Preparation

Does this scenario sound familiar: There are 150 people you’d like to invite to your wedding but space limitations at the chapel you booked leave only enough room for 75. Or, in another scenario, you’ve always dreamed of a small, immediate-family-only ceremony, followed by a dance-til-you-drop party for 200 later that night or another weekend. In both situations, you want to invite fewer people to the ceremony than to the reception. Is that an etiquette misstep? Will this cause hard feelings?

Good news-it’s totally fine in either of these situations! (But should you have room for everyone, or the reception immediately follows the ceremony, it’s considered poor form to not invite guests to both parts of the day.) It’s also getting more and more common, so chances are, many of your loved ones will be familiar with this arrangement. To do it right, though, there are a couple of things to keep in mind.

RELATED: HOW TO WORD YOUR INVITATIONS FOR EVERY TYPE OF WEDDING

Many wedding invitations come with all the ceremony and reception details printed on a single card. While it’s economical, it won’t work if you’re limiting ceremony attendance. You’ll need two different invites: a reception-only main card and a smaller card inviting people to the ceremony. Guests invited to both the ceremony and reception get both cards; reception-only guests receive just the reception card.

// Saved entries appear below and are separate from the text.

O 5.39 10.062 18.879
Hf 7.956 7.367 19.245
Hf 3.373 9.715 19.202
Hf 10.2 0.439 19.266
Hf 1.029 5.107 19.26
Hf 5.619 2.782 19.357
Hf 0.217 8.368 19.587
Hf 7.115 10.767 19.649
Hf 2.435 1.54 19.732
Hf 9.374 3.762 19.685
Hf 4.776 6.063 19.716
O 10.562 10.065 19.862
O 8.442 5.564 20.09
O 3.94 7.914 20.076
O 1.554 3.377 20.202
O 6.201 1.063 20.26
O 1.16 6.747 20.531
O 7.974 9.064 20.528
O 3.491 11.396 20.604
O 10.268 2.096 20.684
O 5.687 4.413 20.699
O 1.922 9.321 20.752
O 8.699 0.05 20.901
O 10.962 4.687 20.901
O 6.506 6.947 21.013
O 4.184 2.402 21.091
O 3.617 5.721 21.512
O 10.673 8.063 21.513
O 6.083 10.494 21.511
O 1.494 1.289 21.567
O 8.253 3.398 21.632
Hf 2.734 7.58 21.772
Hf 9.705 9.81 21.779
Hf 0.422 3.031 21.948
Hf 7.386 5.21 21.908
Hf 5.108 0.776 22.061
O 0.017 10.845 22.132
Hf 2.105 10.945 22.126
Hf 6.444 8.686 22.18
Hf 8.707 1.536 22.286
Hf 10.828 6.232 22.438
Hf 4.21 4.09 22.513
O 4.503 8.135 22.755
O 8.889 5.977 22.959
O 8.297 8.868 23.017
O 6.824 1.332 23.112
O 2.255 3.386 23.081
O 1.487 6.662 23.199
O 2.269 9.088 23.24
O 3.972 11.161 23.209
O 5.917 5.022 23.301
O 10.438 1.988 23.362
O -0.007 4.471 23.395
O 9.158 11.271 23.464
O 4.537 2.203 23.752
Hf -0.401 -0.078 24.089
O 1.564 0.412 24.053
O 6.131 9.448 24.094
O 10.81 7.067 24.308
O 3.59 5.059 24.375
Hf 4.083 9.368 24.4
O 11.143 9.601 24.454
Hf 1.6 5.012 24.574
Hf 2.712 1.857 24.723
Hf 1.048 8.252 24.705
Hf 7.932 10.104 24.664
Hf 6.13 1.856 25.229
Hf 5.317 5.797 25.327
Hf 10.206 2.759 25.51
O 1.234 3.121 25.529
Hf 9.22 6.72 25.457
O 8.23 2.263 25.56
O 7.221 6.449 25.552
O 4.569 7.771 25.559
O 6.755 11.415 25.629
O 5.742 3.805 25.728
O 9.853 4.76 25.678
O 8.935 8.834 25.719
O 2.398 9.543 25.654
O 10.661 0.7 25.807
O 1.503 6.573 25.897
N 0.012 9.444 27.401
N 6.105 1.671 27.479
N 5.045 5.898 27.507
N 9.503 6.89 27.543
N 4.313 10.439 27.455
N 1.583 0.808 27.594
Ta 3.814 1.211 27.609
N 10.569 2.547 27.572
Ta 4.851 8.155 27.647
N 6.921 8.931 27.655
Ta 2.185 10.12 27.654

A periodic cell (Hf60N66O120Ta65), relaxed in r2SCAN:
311
Lattice="11.465 0 0 0.1213 11.555 0 -0.4724 -0.1275 27.6599" pbc="T T T"
Ta 8.784 2.333 0.029
Ta 7.619 6.744 0.047
N 7.363 8.98 0.005
Ta 2.678 10.176 0.037
Ta 11.333 0.073 0.072
Ta 1.746 3.197 0.084
Ta 5.936 3.79 0.088
Ta 10.244 4.677 0.129
N 0.952 5.21 0.147
Ta 0.949 7.44 0.137
Ta 9.656 9.267 0.112
N 9.231 11.475 0.072
N 8.09 4.417 0.153
Ta 3.138 5.753 0.223
N 3.09 7.948 0.23
Ta 6.178 1.644 1.954
Ta 10.676 2.646 2.047
Ta 5.795 6.389 2.028
Ta 9.945 7.3 2.038
Ta 0.272 9.719 2.04
Ta 4.596 10.704 2.028
Ta 2.125 0.665 2.12
N 8.381 2.014 2.148
N 6.891 11.067 2.124
Ta 9.232 0.034 2.183
N 11.375 0.476 2.155
N 1.454 3.002 2.188
Ta 3.598 3.699 2.172
N 5.98 3.963 2.201
N 10.346 4.951 2.214
N 3.871 5.816 2.245
N 7.953 6.572 2.169
N 5.137 8.51 2.162
Ta 7.391 8.795 2.197
N 2.462 9.958 2.194
N 4.082 1.43 2.273
Ta 8.204 4.18 2.32
Ta 1.143 5.268 2.298
N 0.58 7.524 2.312
Ta 2.747 7.675 2.265
N 9.502 9.469 2.312
N 6.333 1.776 4.228
N 4.643 10.47 4.22
N 8.76 0.003 4.345
Ta 11.116 0.389 4.347
N 1.93 0.961 4.289
N 10.917 2.554 4.283
Ta 1.706 3.254 4.346
N 3.913 3.505 4.314
Ta 6.192 3.9 4.328
Ta 10.113 4.495 4.283
N 8.057 4.966 4.275
N 0.633 5.13 4.345
N 5.597 6.194 4.341
Ta 7.777 6.975 4.298
N 9.984 7.258 4.343
Ta 5.345 8.366 4.347
N 7.447 9.207 4.265
N 0.432 9.719 4.264
Ta 2.547 10.335 4.331
Ta 8.543 2.145 4.363
Ta 3.35 5.761 4.368
N 2.987 8.008 4.399
Ta 9.723 9.562 4.418
Ta 6.681 11.186 4.416
Ta 4.205 1.175 4.467
Ta 0.751 7.286 4.471
Ta 8.164 4.263 6.263
Ta 7.254 8.731 6.349
N 0.199 0.625 6.436
N 10.348 4.615 6.397
Ta 1.031 5.175 6.438
N 8.002 6.605 6.438
Ta 2.302 0.783 6.469
Ta 6.262 1.553 6.503
Ta 10.559 2.409 6.472
N 1.451 3.014 6.466
Ta 3.579 3.831 6.474
N 5.978 4.006 6.494
N 3.781 5.964 6.522
Ta 2.696 7.776 6.516
N 0.574 7.946 6.506
N 4.981 8.43 6.487
N 9.479 9.208 6.521
Ta 0.142 10.008 6.452
N 2.46 10.092 6.458
Ta 4.723 10.596 6.476
N 7.014 10.938 6.506
Ta 9.103 11.49 6.549
N 4.174 1.847 6.558
N 8.343 2.139 6.554
Ta 5.796 6.306 6.609
Ta 10.118 6.881 6.564
Ta 11.168 0.453 8.492
Ta 4.308 0.89 8.533
N 8.15 4.374 8.477
Ta 10.215 4.866 8.489
Ta 3.016 5.816 8.523
Ta 0.606 7.205 8.54
Ta 2.123 10.329 8.547
N 2.07 0.968 8.635
Ta 1.89 3.15 8.562
N 3.856 3.781 8.605
Ta 6.03 4.185 8.616
Ta 7.678 6.551 8.6
Ta 5.41 8.34 8.561
N 7.394 8.799 8.563
Ta 9.591 9.457 8.581
N 0.138 9.709 8.628
N 4.723 10.348 8.602
Ta 6.898 11.058 8.604
N 6.293 1.717 8.726
Ta 8.477 1.868 8.661
N 10.608 2.653 8.669
N 2.655 8.098 8.742
N 0.946 5.044 8.78
N 9.885 7.041 8.797
N 5.44 6.207 8.911
N 9.096 11.434 8.872
O 0.016 1.135 10.582
N 8.625 2.194 10.607
O 10.039 4.856 10.56
O 5.164 8.243 10.621
O 9.437 8.941 10.649
O 1.74 10.159 10.639
O 4.223 0.09 10.688
O 2.393 3.02 10.673
O 6.281 4.198 10.744
O 3.22 6.147 10.695
O 6.904 10.732 10.653
O 0.432 7.352 10.807
Hf 2.295 8.132 10.815
O 7.697 6.635 10.855
Hf 10.448 2.92 10.987
Hf 9.808 6.808 11.012
Hf 5.698 6.181 11.122
Hf 3.434 1.597 11.599
Hf 5.138 10.022 11.601
Hf 8.465 10.168 11.81
Hf 7.18 2.683 11.883
Hf 2.512 4.657 11.896
Hf 0.555 11.302 11.885
O 5.211 2.194 12.266
O 0.578 4.32 12.263
O 3.381 9.046 12.304
O 10.008 11.267 12.312
O 4.453 5.041 12.745
O 2.18 0.456 12.763
O 9.261 2.992 12.904
O 6.778 9.692 12.936
O 7.577 0.733 13.091
O 9.949 5.848 13.087
O 5.702 7.2 13.068
O 2.962 2.974 13.231
O 0.834 9.659 13.175
O 9.131 8.594 13.318
O 2.189 6.108 13.421
O -0.038 1.302 13.503
O 4.651 10.906 13.466
O 6.892 3.792 13.593
Hf 9.43 1.072 14.01
Hf 0.273 5.475 13.95
Hf 2.749 10.132 13.987
Hf 4.888 3.333 14.068
Hf 7.238 7.977 14.132
Hf 4.076 6.568 14.293
Hf 8.7 4.397 14.395
Hf 10.833 9.027 14.45
Hf 1.621 1.924 14.464
Hf 6.396 11.321 14.464
O 7.798 6.188 14.817
O 3.273 8.404 14.832
O 5.428 1.57 14.913
O 0.781 3.755 14.883
O 10.053 10.822 14.907
O 0.277 7.275 15.184
O 2.597 0.282 15.387
O 4.968 4.972 15.377
O 7.285 9.592 15.447
O 9.513 2.614 15.456
O 7.941 0.582 15.715
O 10.312 5.125 15.675
O 5.763 7.507 15.691
O 1.212 9.766 15.68
O 3.428 2.871 15.753
O 2.925 6.228 16.109
O 7.567 4.013 16.216
O 9.826 8.621 16.244
O 5.283 10.912 16.224
O 0.644 1.646 16.292
Hf 6.617 5.791 16.636
Hf 2.077 8.068 16.563
Hf 4.286 1.191 16.681
Hf 11.18 3.452 16.685
Hf 8.954 10.48 16.694
Hf 10.327 6.788 16.985
Hf 8.013 2.219 17.082
Hf 3.448 4.512 17.065
Hf 5.803 9.125 17.067
Hf 1.269 11.379 17.057
O 8.344 6.468 17.433
O 3.793 8.746 17.437
O 10.721 11.157 17.431
O 6.028 1.824 17.525
O 1.469 4.12 17.492
O 0.754 7.054 17.878
O 3.014 0.138 18.019
O 5.355 4.769 18.022
O 7.681 9.401 18.007
O 9.917 2.428 18.081
O 1.523 9.505 18.233
O 8.319 0.318 18.31
O 10.638 4.886 18.289
O 6.099 7.217 18.338
O 3.773 2.619 18.385
O 3.084 5.564 18.846
O 7.651 3.235 18.913
O 9.988 7.693 18.869
O 5.419 10.181 18.871
O 0.78 0.841 18.971
Hf 3.413 9.813 19.215
Hf 10.243 0.545 19.291
Hf 5.651 2.89 19.345
Hf 1.067 5.208 19.268
Hf 7.991 7.463 19.276
Hf 0.252 8.476 19.587
Hf 2.487 1.644 19.747
Hf 9.414 3.87 19.716
Hf 4.819 6.174 19.716
Hf 7.152 10.867 19.654
O 10.574 10.151 19.851
O 8.472 5.665 20.123
O 3.981 8.022 20.084
O 6.207 1.156 20.228
O 1.58 3.473 20.196
O 1.216 6.859 20.483
O 8.002 9.155 20.527
O 3.408 -0.073 20.609
O 10.298 2.19 20.706
O 5.712 4.506 20.678
O 1.952 9.412 20.753
O 8.721 0.143 20.895
O 11 4.787 20.905
O 6.523 7.027 21.022
O 4.197 2.492 21.075
O 3.636 5.802 21.499
O 10.711 8.136 21.521
O 6.114 10.58 21.503
O 1.538 1.371 21.574
O 8.274 3.475 21.639
Hf 2.744 7.656 21.78
Hf 9.728 9.878 21.784
Hf 7.379 5.274 21.923
Hf 5.107 0.846 22.047
Hf 0.441 3.104 21.951
O 0.04 10.932 22.107
Hf 2.131 11.018 22.133
Hf 6.447 8.767 22.184
Hf 8.721 1.604 22.308
Hf 4.191 4.16 22.514
Hf 10.803 6.304 22.463
O 4.509 8.207 22.753
O 8.87 6.037 22.998
O 8.315 8.924 22.999
O 6.827 1.394 23.089
O 2.246 3.466 23.063
O 1.482 6.721 23.191
O 2.272 9.147 23.249
O 4.004 11.195 23.202
O 5.904 5.064 23.297
O 10.465 2.025 23.374
O -0.026 4.532 23.382
O 9.166 11.321 23.453
O 4.522 2.239 23.73
Hf -0.383 -0.038 24.08
O 1.583 0.444 24.059
O 6.158 9.453 24.106
O 10.805 7.084 24.336
O 3.57 5.099 24.374
Hf 4.092 9.407 24.424
O 11.12 9.621 24.373
Hf 1.571 5.041 24.571
Hf 2.725 1.891 24.742
Hf 1.039 8.291 24.711
Hf 7.97 10.116 24.672
Hf 6.124 1.847 25.217
Hf 5.299 5.799 25.342
O 8.219 2.238 25.534
Hf 10.2 2.731 25.536
O 1.214 3.138 25.516
Hf 9.205 6.683 25.463
O 7.21 6.41 25.561
O 4.563 7.781 25.555
O 6.749 11.404 25.601
O 5.72 3.795 25.704
O 9.848 4.732 25.668
O 8.918 8.795 25.718
O 2.391 9.544 25.664
O 10.628 0.644 25.818
O 1.456 6.577 25.902
N 6.085 1.644 27.442
N -0.012 9.384 27.404
N 5.003 5.852 27.505
N 4.317 10.412 27.453
N 1.539 0.756 27.606
Ta 3.793 1.174 27.574
N 10.544 2.489 27.583
N 3.367 3.428 27.635
N 9.475 6.832 27.556
Ta 6.264 11.072 27.646
Ta 4.834 8.091 27.654

A periodic cell (Hf60N66O120Ta65), relaxed in r2SCAN:
311
Lattice="11.465 0 0 0.1213 11.555 0 -0.4724 -0.1275 27.6599" pbc="T T T"
N 3.847 3.599 0.014
Ta 7.617 6.834 0.041
Ta 5.295 8.277 0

Try this sample reception-only wording, which makes it clear the couple already were married by the time the party rolled around: “Amber Davis and Peter Moore request the pleasure of your company at their wedding reception to celebrate their marriage…” The ceremony card could say: “Amber Davis and Peter Moore request the pleasure of your company at their wedding ceremony…”

The same rule that applies to traditional ceremony-and-reception invitations applies here, too. Send ceremony-and-reception guests as well as reception-only guests a reply/RSVP card.

While there are certain situations that make it acceptable to invite some guests to the ceremony and reception and others to just the reception alone, you should never do the opposite. Inviting someone to your ceremony and not to the reception would most likely hurt their feelings, so you shouldn’t even consider it. And why would you? If a person is important enough to be invited to watch you take your vows, you’d certainly want them to party with you later, too.